“Whenever you see a legend, you can be sure,If you go to the very bottom of things, that you will find history”Vallet de Viriville
Pope Joan is the name of a female pope (also La Papessa) who supposedly reigned for less than three years in the 850s, based on a legend that circulated in the Middle Ages. Pope Joan is regarded by most modern historians and religious scholars as fictitious, possibly originating as an anti-papal satire.
Born in Britain 818, studied philosophy in Athens, moved to Rome and entered the priesthood gained reputation as a brilliant scholar and won a university chair appointed a Cardinal by Pope Leo IV and upon his death in 853 was elected Pope. Pope John VIII
POPE JOAN ruled the Roman Catholic Church from 853 to 855. Pope Joan had a private chamberlain named “Florus”. One day, while “On Procession” down one of the streets of Rome, she gave birth prematurely to their son.

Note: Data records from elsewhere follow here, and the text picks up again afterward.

Ge3SSeTe4 (space group P3m1, no. 156), same cell size and shape as Hf3SSeTe4
functional: rev-vdW-DF2
calculated electronic band gap: 0.00 eV

ZnSnBi2 (space group I-42d), -0.75% uniaxial strain along [001]
functional: LDA
calculated electronic band gap: 0.00 eV

ordered NiAl$_{0.5}$Ga$_{0.5}$ (space group P4/mmm, #123)
functional: r2SCAN
calculated electronic band gap: 0.00 eV

ZnCdGeO$_4$ (space group Pmc2$_1$, #26)
functional: r2SCAN
calculated electronic band gap: 0.37 eV

ordered Ba$_{0.5}$Ca$_{0.5}$ (space group Pmmn, #59), in the BaSr lattice
functional: HSE12s
calculated electronic band gap: 0.00 eV

potassium cadmium lead oxide (K$_2$CdPbO$_4$) (space group I$\bar{4}$2m, #121)
functional: CAM-B3LYP+SOC
calculated electronic band gap: 5.16 eV

ordered ZrS$_{1.5}$Te$_{0.5}$ (space group P3m1, #156), -1% isotropic strain within the (0001) plane
functional: HSE06
calculated electronic band gap: 0.00 eV

rock-salt InP (space group Fm$\bar{3}$m, #225), -1% isotropic strain within the (110) plane
functional: HSE06
calculated electronic band gap: 0.00 eV
measured: unstrained InP (F-43m): band gap = 1.3 eV (300 K)

intermetallic Ag$_5$Sn (space group R32, #155)
functional: r2SCAN-L
calculated electronic band gap: 0.00 eV

lithium strontium lead arsenide (Li$_2$SrPbAs$_2$) (space group P$\bar{3}$m1, #164)
functional: HSE06
calculated electronic band gap: 0.74 eV

beryllium mercury sulfide (BeHg$_3$S$_4$) (space group P$\bar{4}$3m, #215)
functional: HSE06
calculated electronic band gap: 1.20 eV

Al2NP (space group Pmc21), -3% biaxial strain in the (010) plane, other dimensions held
functional: MN12-L
calculated electronic band gap: 1.25 eV

AgCd2AlS4 (space group I-42m)
functional: AK13
calculated electronic band gap: 2.86 eV

ordered Ba$_{0.25}$Sr$_{0.75}$O (space group Pm$\bar{3}$m, #221)
functional: HSE06
calculated electronic band gap: 3.92 eV

intermetallic Ir$_5$Pt$_3$ (space group P4/mmm, #123)
functional: PBEsol+SOC
calculated electronic band gap: 0.00 eV

Cu3Au-type Mn$_3$Ge, +2% isotropic strain within the (001) plane
functional: HSE06
calculated electronic band gap: 0.00 eV
measured: unstrained Mn3Ge (phase not stated): band gap = 0 eV (a metal, no gap)

Y$_2$LaNO$_2$ (space group P$\bar{3}$m1, #164)
functional: r2SCAN+SOC
calculated electronic band gap: 0.00 eV

zirconium selenide (ZrSe$_3$) (space group P2$_1$/m, #11), +3% isotropic strain within the (001) plane
functional: r2SCAN+D3(BJ)
calculated electronic band gap: 0.89 eV
measured: unstrained ZrSe3 (ZrSe3 type, P21/m): optical gap = 1.25 eV

ordered Cs$_{0.25}$Rb$_{0.25}$Li$_{0.5}$Br (space group Amm2, #38)
functional: DD-RSH-CAM
calculated electronic band gap: 7.57 eV

MoPt2-type Pt$_2$W, uniaxial [100] strain of -1.5%
functional: PBEsol
calculated electronic band gap: 0.00 eV

rutile-type ZrO$_2$
functional: HSE06
calculated electronic band gap: 5.25 eV
measured: ZrO2 (phase not stated): band gap = 5.8 eV (indirect)

intermetallic Ir$_3$Co (space group Pm$\bar{3}$m, #221)
functional: HSE06
calculated electronic band gap: 0.00 eV

Pt2CuZn (space group Pmmm)
functional: TM
calculated electronic band gap: 0.00 eV

CaPbO3 (space group R-3), on the lattice of CaSnO3
functional: PBE0
calculated electronic band gap: 4.16 eV

TaRhAl (space group Imma)
functional: HSE06
calculated electronic band gap: 0.00 eV

Rb$_2$TeO$_4$ (space group I$\bar{4}$2m, #121)
functional: PBEsol
calculated electronic band gap: 2.99 eV

HgNa$_2$SiSe$_4$ (space group I$\bar{4}$2m, #121)
functional: r2SCAN+D3(BJ)-ATM
calculated electronic band gap: 1.05 eV

InAl3Sb4 (space group P3m1), +3% biaxial strain in the (11-20) plane
functional: HSE06
calculated electronic band gap: 0.88 eV

intermetallic HfZrNiGa$_3$ (space group R3m, #160)
functional: HSE12s
calculated electronic band gap: 0.00 eV

Mg2Cd2HgTe5 (space group R3m), at 4.5 GPa
functional: HSE06
calculated electronic band gap: 1.58 eV

ordered SbSeBr$_{0.75}$Cl$_{0.25}$ (space group P3m1, #156)
functional: HSE03
calculated electronic band gap: 1.30 eV

SiSeS (space group I2$_1$2$_1$2$_1$, #24)
functional: LDA
calculated electronic band gap: 2.19 eV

DFT results

[HSE06@PBE] W3MoSe8 (tungsten molybdenum selenide) (Pmm2), uniaxially strained by +3% along [010]: calculated smallest direct gap = 1.520 eV
[DFT-PBE] cubic PbTiO3 (Pm-3m), at 7.5 GPa: calculated band gap = 1.59 eV
[DFT (LDA)] PtZrTiS6 (platinum zirconium titanium sulfide), two-dimensional crystal: calculated smallest direct gap = 1.134 eV
[DFT-HSE06] β-InSe (P6_3/mmc): calculated smallest direct gap = 0.975 eV; vs experiment: band gap = 1.34 eV (single crystal, 17 K, optical absorption edge)
[DFT-PBE] Be (P6_3/mmc), under biaxial strain of -0.8% in the (0001) plane: calculated band gap = 0.00 eV; vs experiment: unstrained Be (P63/mmc): band gap = 0 eV (a metal, no gap)
[rVV10] AlInAs2 (aluminum indium arsenide) (P-3m1), at 2 GPa: calculated band gap = 0.00 eV
[DFT-PBE] NaMgSb (P4/nmm), -2.4% biaxial strain in the (001) plane: lattice constant a = 4.546 Å, lattice constant c = 7.803 Å, density = 3.482 g/cm³, mean distance to the nearest neighbour = 3.003 Å, shortest distance from Mg to its first shell of neighbours = 2.895 Å, longest distance from Mg to its first shell of neighbours = 3.600 Å; vs experiment: unstrained NaMgSb (P4/nmm): a = 4.653, c = 7.64 Å (diffraction)
[PBE+D3(BJ)] alpha-Ga2O3, at 1.5 GPa: volume = 10.0 Å³/atom; vs experiment: Ga2O3 (C2/m) at ambient pressure: volume = 10.44 Å³/atom (273 K, diffraction)
[DFT-r2SCAN] PbO (lead oxide), two-dimensional crystal, +2% uniaxial strain along the shortest lattice vector, other dimensions fixed: electron affinity = 1.87 eV
[Stillinger-Weber (force field)] Zn5S4Se (R3m), uniaxially strained by +2% along [0001]: energy relative to the unstrained cell = 2.004 meV/atom, uniaxial stress, positive in tension = 1.547 GPa
[DFT-PBE] FeIr3 intermetallic (Pm-3m) (remark: not the ground state): elastic constant C44 = 197.3 GPa, largest spin moment on one atom = 2.810 μB, Poisson's ratio (Hill average) = 0.258, longitudinal speed of sound in a polycrystal = 5.143 km/s, transverse speed of sound in a polycrystal = 2.937 km/s, elastic Debye temperature = 403.3 K
[PBEsol+D3(BJ)] LiAg2Cd (Fm-3m): calculated band gap = 0.00 eV
[MACE-MPA-0 (machine-learned potential)] Na2SrV4O12 (sodium strontium vanadium oxide) (P4/nbm), uniaxially strained by +3% along [110]: volume = 15.9 Å³/atom; vs experiment: unstrained Na2SrV4O12 (P4/nbm): volume = 14.77 Å³/atom (diffraction)
[SevenNet-0 (machine-learned potential)] YSi (yttrium silicide) (Pm-3m): formation energy = -0.61 eV/atom; vs experiment: YSi (Cmcm): formation enthalpy = -135 kJ/mol, or -0.698 eV/atom (298 K)
[PW91] hexagonal TiB2: density of states within about 0.2 eV of the Fermi level = 0.132 states/eV per atom
[DFT (LDA)] CdScS2Cl (P2/m): formation energy = -1.23 eV/atom
[optB88-vdW] TaW2MoN4 (tantalum tungsten molybdenum nitride) (P-3m1), -2.4% biaxial strain parallel to (0001), zero out-of-plane strain: density of states within about 0.2 eV of the Fermi level = 0.401 states/eV per atom
[HSE06@PBE] BiSb3Se2Te4, two-dimensional crystal, in-plane strain: +0.5%, biaxial: ionization energy = 5.39 eV
[DFT-r2SCAN] NaScF4 (sodium scandium fluoride) (P-6), under biaxial strain of +2% in the (11-20) plane: energy relative to the unstrained cell = 3.844 meV/atom, mean in-plane stress, positive in tension = 3.209 GPa
[DFT-PBEsol] GaAl6N7 (gallium aluminum nitride) (R3m), under biaxial strain of -0.5% in the (0001) plane: volume = 10.5 Å³/atom
[DFT (LDA)] half-Heusler ScNiSb (F-43m) (remark: doubtful: the gap is so narrow that the bands may be inverted): mean electron effective mass = 0.79 m_e
[DFT-PBE] GaSb (gallium antimonide) (Immm): volume = 24.3 Å³/atom
[DFT (LDA)] Co3NiCu3Zn intermetallic (P-6m2): density of states within about 0.2 eV of the Fermi level = 0.765 states/eV per atom, spin polarisation near the Fermi level = -53.26 %, largest spin moment on one atom = 1.510 μB
[optB88-vdW] fcc Au: bulk modulus = 147 GPa; vs experiment: bulk modulus = 167 GPa (fcc, commercial purity)
[DFT-PBEsol] GeSiN2O (P21), +1.5% biaxial strain in the (010) plane, other dimensions held (remark: without LO-TO splitting): highest zone-center phonon frequency = 972 cm-1
[PET-MAD-S 1.6 (machine-learned potential)] Sn2HfTiO6 (tin hafnium titanium oxide) (Amm2), uniaxially strained by -1.2% along [001]: energy relative to the unstrained cell = 0.674 meV/atom, uniaxial stress, positive in tension = -1.318 GPa
[DFT-PBEsol] spinel Sn3N4: calculated smallest direct gap = 0.468 eV; vs experiment: band gap = 1.55 eV (γ, spinel)
[GW (G0W0@PBEsol)] Al2AsSb (P3m1): calculated smallest direct gap = 1.041 eV
[DFT-PBEsol] Au2In intermetallic (P6_3/mmc): formation energy = -0.13 eV/atom
[rev-vdW-DF2] SnPb4SSe4 (I4mm), uniaxially strained by -1% along [100]: lattice constant c = 30.50 Å, density = 7.601 g/cm³, mean distance to the nearest neighbour = 3.017 Å, shortest distance from Pb to its first shell of neighbours = 2.979 Å, longest distance from Pb to its first shell of neighbours = 3.144 Å, mean transverse strain = 0.328 %
[SevenNet-0+D3(BJ) (machine-learned potential)] HfZrS4 (hafnium zirconium sulfide) (P2/m), under biaxial strain of -2% in the (100) plane: volume = 21.1 Å³/atom
[DFT-PBE] Li2InFeO4 (I-4m2), +3.6% shear strain between [100] and [001]: net magnetic moment = 0.51 μB/atom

The citizens of Rome were so enraged at the deception – John was in reality Joan – that they tied their Pope to the tail of her horse and dragged her through the streets of Rome. They then stoned her and her infant son to death.
The next day a “monument” to the event, a pile of stones, was erected on the spot the Pope “dropped” her baby. The monument remained until the following Pope got tired of having to detour around “the embarrassment”.
The history of Pope John (Joan) has been acknowledged by over 150 church historians of the Middle Ages.To “cover” history Pope Leo’s death was moved back two years to 855 by the Vatican.
Ever since the death of Pope Joan all of the candidates for Pope have had to submit to an examination to insure the candidate is a man – not a eunuch, and not a WOMAN.
Pope Clement VIII, in the 17th Century, ordered all records of Pope Joan destroyed. He realized that if the Papal chain were broken it would destroy the myth that claims that the Papalhood descended from St. Peter to the current Pope in an unbroken line. If the line is broken the whole project is a sham!
In 1886 Greek author Emmanuel Royadis was excommunicated for writing his book “Pope Joanna”.
( 1998 research indicates that in all probability the “man” known in history as “The Englishman – John of Mainz” was indeed SHE )
In the year 1965 I, Donald F. Dutkowski, was walking the streets of Rome with a Doctor Arduini. We came upon the intersection where the “monument”, the pile of stones, once stood. This born in Rome, Roman Catholic, told me the story of Pope Joan. This FACTUAL EVENT lives on in the memory of the citizens of Rome.
"Variously known as the sedia stercoraria – which translates as the 'dung chair'– or rather more understandably, as the 'pierced chair', this then was the object used to test the sex of newly installed popes... Any candidate chosen by his peers to occupy the papal throne was required, before his election could be verified, to sit on this elaborate seat while a young cardinal took advantage of the design to touch his testicles." .
Original Caption: "An illustration that accompanied an account by the Swedish traveller Lawrence Banck, of the coronation in 1644 of Pope Innocent X. Innocent is seated in the sedia stercoraria and having his testicles felt by a young cardinal as a way of ensuring that he is a man." The man appears to be exclaiming in Latin, "The pontiff has them," much to the relief of everyone.
Medieval eyewitness accounts give no doubt that at one time, this chair and others like it were indeed an important part of the papal coronation ritual. But why should the cardinals be so concerned that they would go through the embarrassment of publicly probing their new boss to demonstrate that the pope is indeed a male? (It wasn't done quietly, either. If all was as expected, the examining cardinal was supposed to call out, "He has two balls, and they are well hung.") An odd tradition even for such a woman-hating church as that of Rome – unless, of course, they had good reason to worry. Unless, that it, there once was a pope who wasn't a member of the boys' club.